Aim: To compare crime trends in New South Wales (NSW), Australia, New Zealand, Canada, the USA, England and Wales, and Scandinavia.
Method: Trend data were extracted from publications and online data repositories. Population counts were used to calculate rates from crime counts as required. Violent and property crime series were presented for the period 1995 to 2014 (where requisite data were available).
Results: Rates of recorded property crime have fallen almost continuously since 2003 in all jurisdictions considered in this paper; property crime has fallen since the mid-1990s or earlier in New Zealand, Canada, and the USA, and since 2001 in NSW. Violent crime rates have also trended downwards in most jurisdictions, but over a shorter period than for property crime, for example since 2000 in Canada, 2007 in NSW, and 2010 in New Zealand. Available data suggest that these falls followed longer-term increases in both property and violent crime. The interpretation of these data is complicated by variation around these general trends (e.g. homicide vs. sexual assault) and methodological variation within and between series.

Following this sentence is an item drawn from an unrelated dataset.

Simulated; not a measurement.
{"formula": "MnCo2", "space_group": "Cmcm", "property": "relaxed structure and formation energy", "method": {"name": "r²SCAN", "program": "dft", "known_error": "On magnetic metals in our tests, it missed measured formation enthalpies by 0.08 eV per atom and volumes by 2% on average. Its competing phases and elements may have used any of our builds. Put on one zero, their energies agreed within 0.13 meV per atom in nine of ten, but about one magnetic run in fifty ended in another state."}, "notes": ["A learned potential took the relaxation's first steps, and DFT finished it. No distortion of lower symmetry was looked for, except any that an order of spins or orbitals brings, so the crystal may be unstable against one.", "The hull is built from a list of measured and predicted phases of these elements, in the same method. Most of those were relaxed by a learned potential and then loosely by DFT, which in a few left the potential's cell as it was.", "In our tests the cohesive energies of 22 transition metals missed by 0.4 eV per atom on average, and a compound carries its elements' errors in proportion.", "The states at the Fermi level are averaged over about 0.1 eV.", "A label such as Co1 counts that element's sites, in the structure's order.", "The formation energy is relative to antiferromagnetic δ-Mn (lower in r²SCAN than its usual form) and ferromagnetic fcc Co (lower in r²SCAN than its usual form).", "r²SCAN puts the magnetic metals Cr, Fe and Co too low in energy beside many of their compounds, so one that has been made can seem unstable, most of all where that element is among its competing phases. In our tests, the formation energies of CoSb, Co₂P, Zr₂Co, HfCo₂, FeGe, FeSi and Cr₃Si lay about 0.1 to 0.2 eV per atom above measured ones, but those of Pt's alloys with Cr or Fe (CrPt₃, FePt, FePt₃ and Fe₃Pt) lay about as far below.", "r²SCAN can give a metal moments that are too large, or that the real one lacks, and can choose the wrong order.", "r²SCAN's large moments on Mn made several metals' volumes over 5% too large in our tests."], "caution": "Some of these results are doubtful; see the notes after them.", "structure": {"cell": {"a": 2.848, "b": 12.211, "c": 4.041}, "sites": [["Mn", "4c", 0, 0.0811, 0.25], ["Co", "4c", 0, 0.4108, 0.25], ["Co", "4c", 0, 0.7544, 0.25]], "relaxed_in": "r²SCAN", "before_relaxation": {"source": "a calculated one from the Alexandria database", "space_group": "Cmcm", "cell": {"a": 3.487, "b": 10.489, "c": 3.477}, "sites": [["Mn", "4c", 0, 0.0859, 0.25], ["Co", "4c", 0, 0.4187, 0.25], ["Co", "4c", 0, 0.7489, 0.25]]}}, "values": {"formation_energy_eV_per_atom": -0.135, "energy_above_hull_meV_per_atom": 16, "cohesive_energy_eV_per_atom": 4.36, "band_gap_eV": 0.0, "states_at_fermi_level_per_eV_per_atom": 0.44, "unenhanced_sommerfeld_coefficient_mJ_per_K2_per_mol_of_atoms": 1.04, "density_g_per_cm3": 8.17, "volume_Å3_per_atom": 11.71, "magnetic_order": "ferromagnetic", "kind_of_order_is_decided_in_this_method": true, "net_moment_μB_per_formula_unit": 7.04, "dimensions_of_bonding": 3, "is_polar": false, "nearest_neighbours_Å": {"Co–Co": 2.38, "Mn–Co": 2.47}, "neighbours": {"Mn": "10 Co at 2.47 to 2.85 Å and 4 Mn (2 at 2.83 and 2 at 2.85 Å)", "Co1": "6 Co (2 at 2.38, 2 at 2.85 and 2 at 2.86 Å) and 6 Mn (4 at 2.47 and 2 at 2.52 Å)", "Co2": "10 Co (6 at 2.38 to 2.47 and 4 at 2.85 to 2.86 Å) and 4 Mn (2 at 2.55 and 2 at 2.85 Å)"}, "lowest_mixture_of_other_formulas": [{"formula": "Mn2Co", "space_group": "I4/mmm", "share_of_atoms": 0.5, "formation_energy_eV_per_atom": -0.227, "structure_is_from": "our own calculations"}, {"formula": "Co", "share_of_atoms": 0.5}], "energy_above_that_mixture_meV_per_atom": -21}, "notes_on_the_results": {"notes": ["The crystal's relaxation moved far from the starting structure.", "The crystal lies 16 meV per atom above another structure of this formula, one from our own calculations in space group Cmmm. That structure has a formation energy of −0.151 eV per atom and 11.6 Å³ per atom, and is listed with 6 atoms in its primitive cell. On its own mesh of k-points, that structure's gap is zero in r²SCAN."]}, "run_times": {"relaxation_and_ground_state": ["The learned potential PET-OMat, first guess at the structure, which DFT may not use (6 atoms): 8 s on 4 vCPUs (Intel Xeon).", "r²SCAN single point, 19 runs (6 atoms, spin-polarised): from 14 s (160 k-points) to 50 s (672 k-points, light settings) on 4 vCPUs (Intel Xeon), summing to 11 min.", "r²SCAN single point, 26 runs (12 atoms, spin-polarised): from 10 s (375 k-points, light settings) to 32 s (378 k-points, light settings) on 16 vCPUs (Intel Xeon), summing to 7.5 min.", "r²SCAN relaxation, 5 runs (spin-polarised): from 10 s (6 atoms, 560 k-points, 4 steps) to 38 s (12 atoms, 594 k-points, 4 steps) on 16 vCPUs (Intel Xeon), summing to 2.2 min.", "r²SCAN relaxation, with its SCF unconverged (6 atoms, 560 k-points, spin-polarised, 7 steps): 6.0 min on 16 vCPUs (Intel Xeon).", "r²SCAN relaxation (6 atoms, 560 k-points, spin-polarised, 24 steps): 34 min on 16 vCPUs (Intel Xeon).", "r²SCAN single point with band energies (6 atoms, 1,296 k-points, bands at 491 k-points, spin-polarised): 29 s on 16 vCPUs (Intel Xeon).", "Together these used 14 vCPU-hours."]}}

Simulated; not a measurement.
{"formula": "AlPO4", "space_group": "C2", "property": "electronic permittivity and Born charges", "method": {"name": "HSE06 perturbation theory, with the ions held, on the structure from r²SCAN", "program": "dft", "known_error": "In our tests of HSE06 on 19 crystals without moments, the electronic permittivity was typically 2% from the measured one, and at worst 35% too low."}, "notes": ["The indices and the reflectance, at normal incidence, hold well below the gap and above the vibrations, and the polarisability is by Clausius and Mossotti's relation. A single permittivity is a mean over directions, and the single index and the reflectance follow from the mean electronic permittivity. The principal indices are listed lowest first, and the birefringence is their spread.", "Tensors have x along a and y in the plane of a and b, and a Born tensor is that of the atom at its site's listed position, with a row for each direction of the field. An element's sites are numbered in the structure's order.", "The structure's stability wasn't tested in HSE06.", "The remaining notes are on the crystal's structure and ground state.", "A real form can lie above another if it is made at high pressure or temperature. DFT can also misrank two forms, as r²SCAN puts rutile above anatase, and hcp Co above bcc.", "The gap in r²SCAN is typically 20 to 30% too narrow, by our tests."], "caution": "The crystal's structure or ground state is in some doubt; see the notes after the results.", "values": {"electronic_permittivity": 2.0, "refractive_index": 1.41, "principal_refractive_indices": [1.408, 1.414, 1.416], "birefringence": 0.008, "reflectance_below_the_gap": 0.029, "electronic_polarisability_Å3_per_formula_unit": 5.77, "electronic_permittivity_tensor": [[1.99, 0, 0.01], [0, 2.01, 0], [0.01, 0, 1.99]], "born_charges_e": [{"site": "Al1", "mean": 2.91, "tensor": [[2.87, -0.27, -0.25], [0.15, 2.9, -0.14], [0.2, 0.02, 2.95]]}, {"site": "Al2", "mean": 2.81, "tensor": [[2.82, -0.06, -0.14], [-0.03, 2.87, -0.13], [-0.35, 0.24, 2.75]]}, {"site": "Al3", "mean": 2.8, "tensor": [[2.77, 0, 0.45], [0.04, 2.88, -0.21], [0.24, 0.19, 2.75]]}, {"site": "P1", "mean": 3.6, "tensor": [[3.57, -0.31, -0.3], [0.2, 3.58, -0.02], [0.26, 0.07, 3.65]]}, {"site": "P2", "mean": 3.47, "tensor": [[3.51, 0.07, -0.14], [-0.05, 3.54, 0.2], [-0.43, -0.25, 3.37]]}, {"site": "P3", "mean": 3.46, "tensor": [[3.4, -0.02, 0.54], [-0.03, 3.57, 0.16], [0.25, -0.24, 3.4]]}, {"site": "O1", "mean": -1.62, "tensor": [[-1.69, 0.84, 0.25], [0.83, -2.12, -0.25], [0.11, -0.19, -1.05]]}, {"site": "O2", "mean": -1.61, "tensor": [[-1.47, 0.79, 0.15], [0.73, -2.34, -0.21], [0, -0.15, -1.03]]}, {"site": "O3", "mean": -1.59, "tensor": [[-1.68, -0.09, 0.92], [-0.09, -0.98, 0.06], [0.87, 0.09, -2.12]]}, {"site": "O4", "mean": -1.63, "tensor": [[-1.47, 0.17, 0.85], [0.09, -1.01, -0.18], [0.75, -0.28, -2.41]]}, {"site": "O5", "mean": -1.56, "tensor": [[-1.05, -0.19, -0.04], [-0.24, -2.3, 0.68], [0.03, 0.65, -1.34]]}, {"site": "O6", "mean": -1.57, "tensor": [[-1.09, 0.17, 0.11], [0.21, -2.1, -0.78], [0.17, -0.73, -1.51]]}, {"site": "O7", "mean": -1.57, "tensor": [[-1.05, -0.05, 0.04], [-0.09, -2.31, 0.74], [0.1, 0.71, -1.35]]}, {"site": "O8", "mean": -1.6, "tensor": [[-1.72, 0.07, -0.85], [0.03, -1.0, 0.05], [-0.92, 0, -2.09]]}, {"site": "O9", "mean": -1.6, "tensor": [[-1.5, 0.19, -0.85], [0.11, -1.02, 0.19], [-0.85, 0.29, -2.27]]}, {"site": "O10", "mean": -1.56, "tensor": [[-1.02, 0.08, -0.05], [0.13, -2.09, -0.81], [0.03, -0.75, -1.57]]}, {"site": "O11", "mean": -1.57, "tensor": [[-2.55, 0.02, -0.41], [0.05, -1.03, -0.02], [-0.28, 0.04, -1.12]]}, {"site": "O12", "mean": -1.56, "tensor": [[-2.63, 0.04, -0.27], [0.05, -1.03, 0.04], [-0.18, -0.03, -1.02]]}]}, "measured": ["Measured on AlPO4 (P3221): electronic permittivity 2.35 (along c, optical value quoted from Weber's handbook).", "Measured on AlPO4 (P3221): electronic permittivity 2.32 (in the basal plane, optical value quoted from Weber's handbook).", "Measured on AlPO4 (berlinite, hexagonal, P3121): refractive index 1.529 (at 589 nm).", "Measured on AlPO4 (berlinite, P3121): refractive index 1.524 (mean of ordinary and extraordinary indices, wavelength not clearly stated)."], "structure": {"cell": {"a": 16.667, "b": 5.137, "c": 13.603, "beta": 91.35}, "sites": [["Al", "4c", 0.0494, 0, 0.2315], ["Al", "4c", 0.1483, 0.3942, 0.537], ["Al", "4c", 0.1679, 0.512, 0.9148], ["P", "4c", 0.054, 0.5002, 0.731], ["P", "4c", 0.146, 1.0114, 0.0391], ["P", "4c", 0.1649, 0.8946, 0.4129], ["O", "4c", 0.014, 0.3169, 0.2419], ["O", "4c", 0.0262, 0.7815, 0.7413], ["O", "4c", 0.0809, 0.9497, 0.1121], ["O", "4c", 0.0772, 0.4512, 0.6249], ["O", "4c", 0.1401, 0.6189, 0.4414], ["O", "4c", 0.1322, 0.0848, 0.4888], ["O", "4c", 0.1337, 0.2877, 1.0001], ["O", "4c", 0.1272, 0.4536, 0.7986], ["O", "4c", 0.1313, 0.9569, 0.3109], ["O", "4c", 0.1399, 0.8215, 0.9528], ["O", "4c", 0.2283, 0.987, 0.0908], ["O", "4c", 0.2438, 0.4171, 0.5902]], "relaxed_in": "r²SCAN", "starting_structure": "a measured one from the Crystallography Open Database"}, "ground_state": {"method": "r²SCAN", "program": "dft", "energy_above_hull_meV_per_atom": 14, "magnetic_order": "none"}, "notes_on_the_results": {"notes": ["The remaining notes are on the crystal's structure and ground state.", "The crystal's relaxation moved far from the starting structure.", "The crystal lies 14 meV per atom above another structure of this formula, a measured one (COD 9010367) in space group P3_121."]}, "run_times": {"this_property": ["HSE06 single point (36 atoms, 9 k-points): 33 s on 16 vCPUs (Intel Xeon).", "HSE06 DFPT permittivity and Born charges with their ground state (36 atoms, 9 k-points, further k-points of its own for the field's response): 87 s on 32 vCPUs (Intel Xeon).", "Together these used 55 vCPU-minutes."]}}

Conclusion: Long-term crime data have major limitations but nonetheless show rates of recorded violent and property crime are in widespread decline. These falls began later in NSW than in most jurisdictions. The violent crime decline is a more recent phenomenon and has been less pronounced and less consistent across jurisdictions than the fall in property crime; violent crime began to fall earlier in NSW than in New Zealand.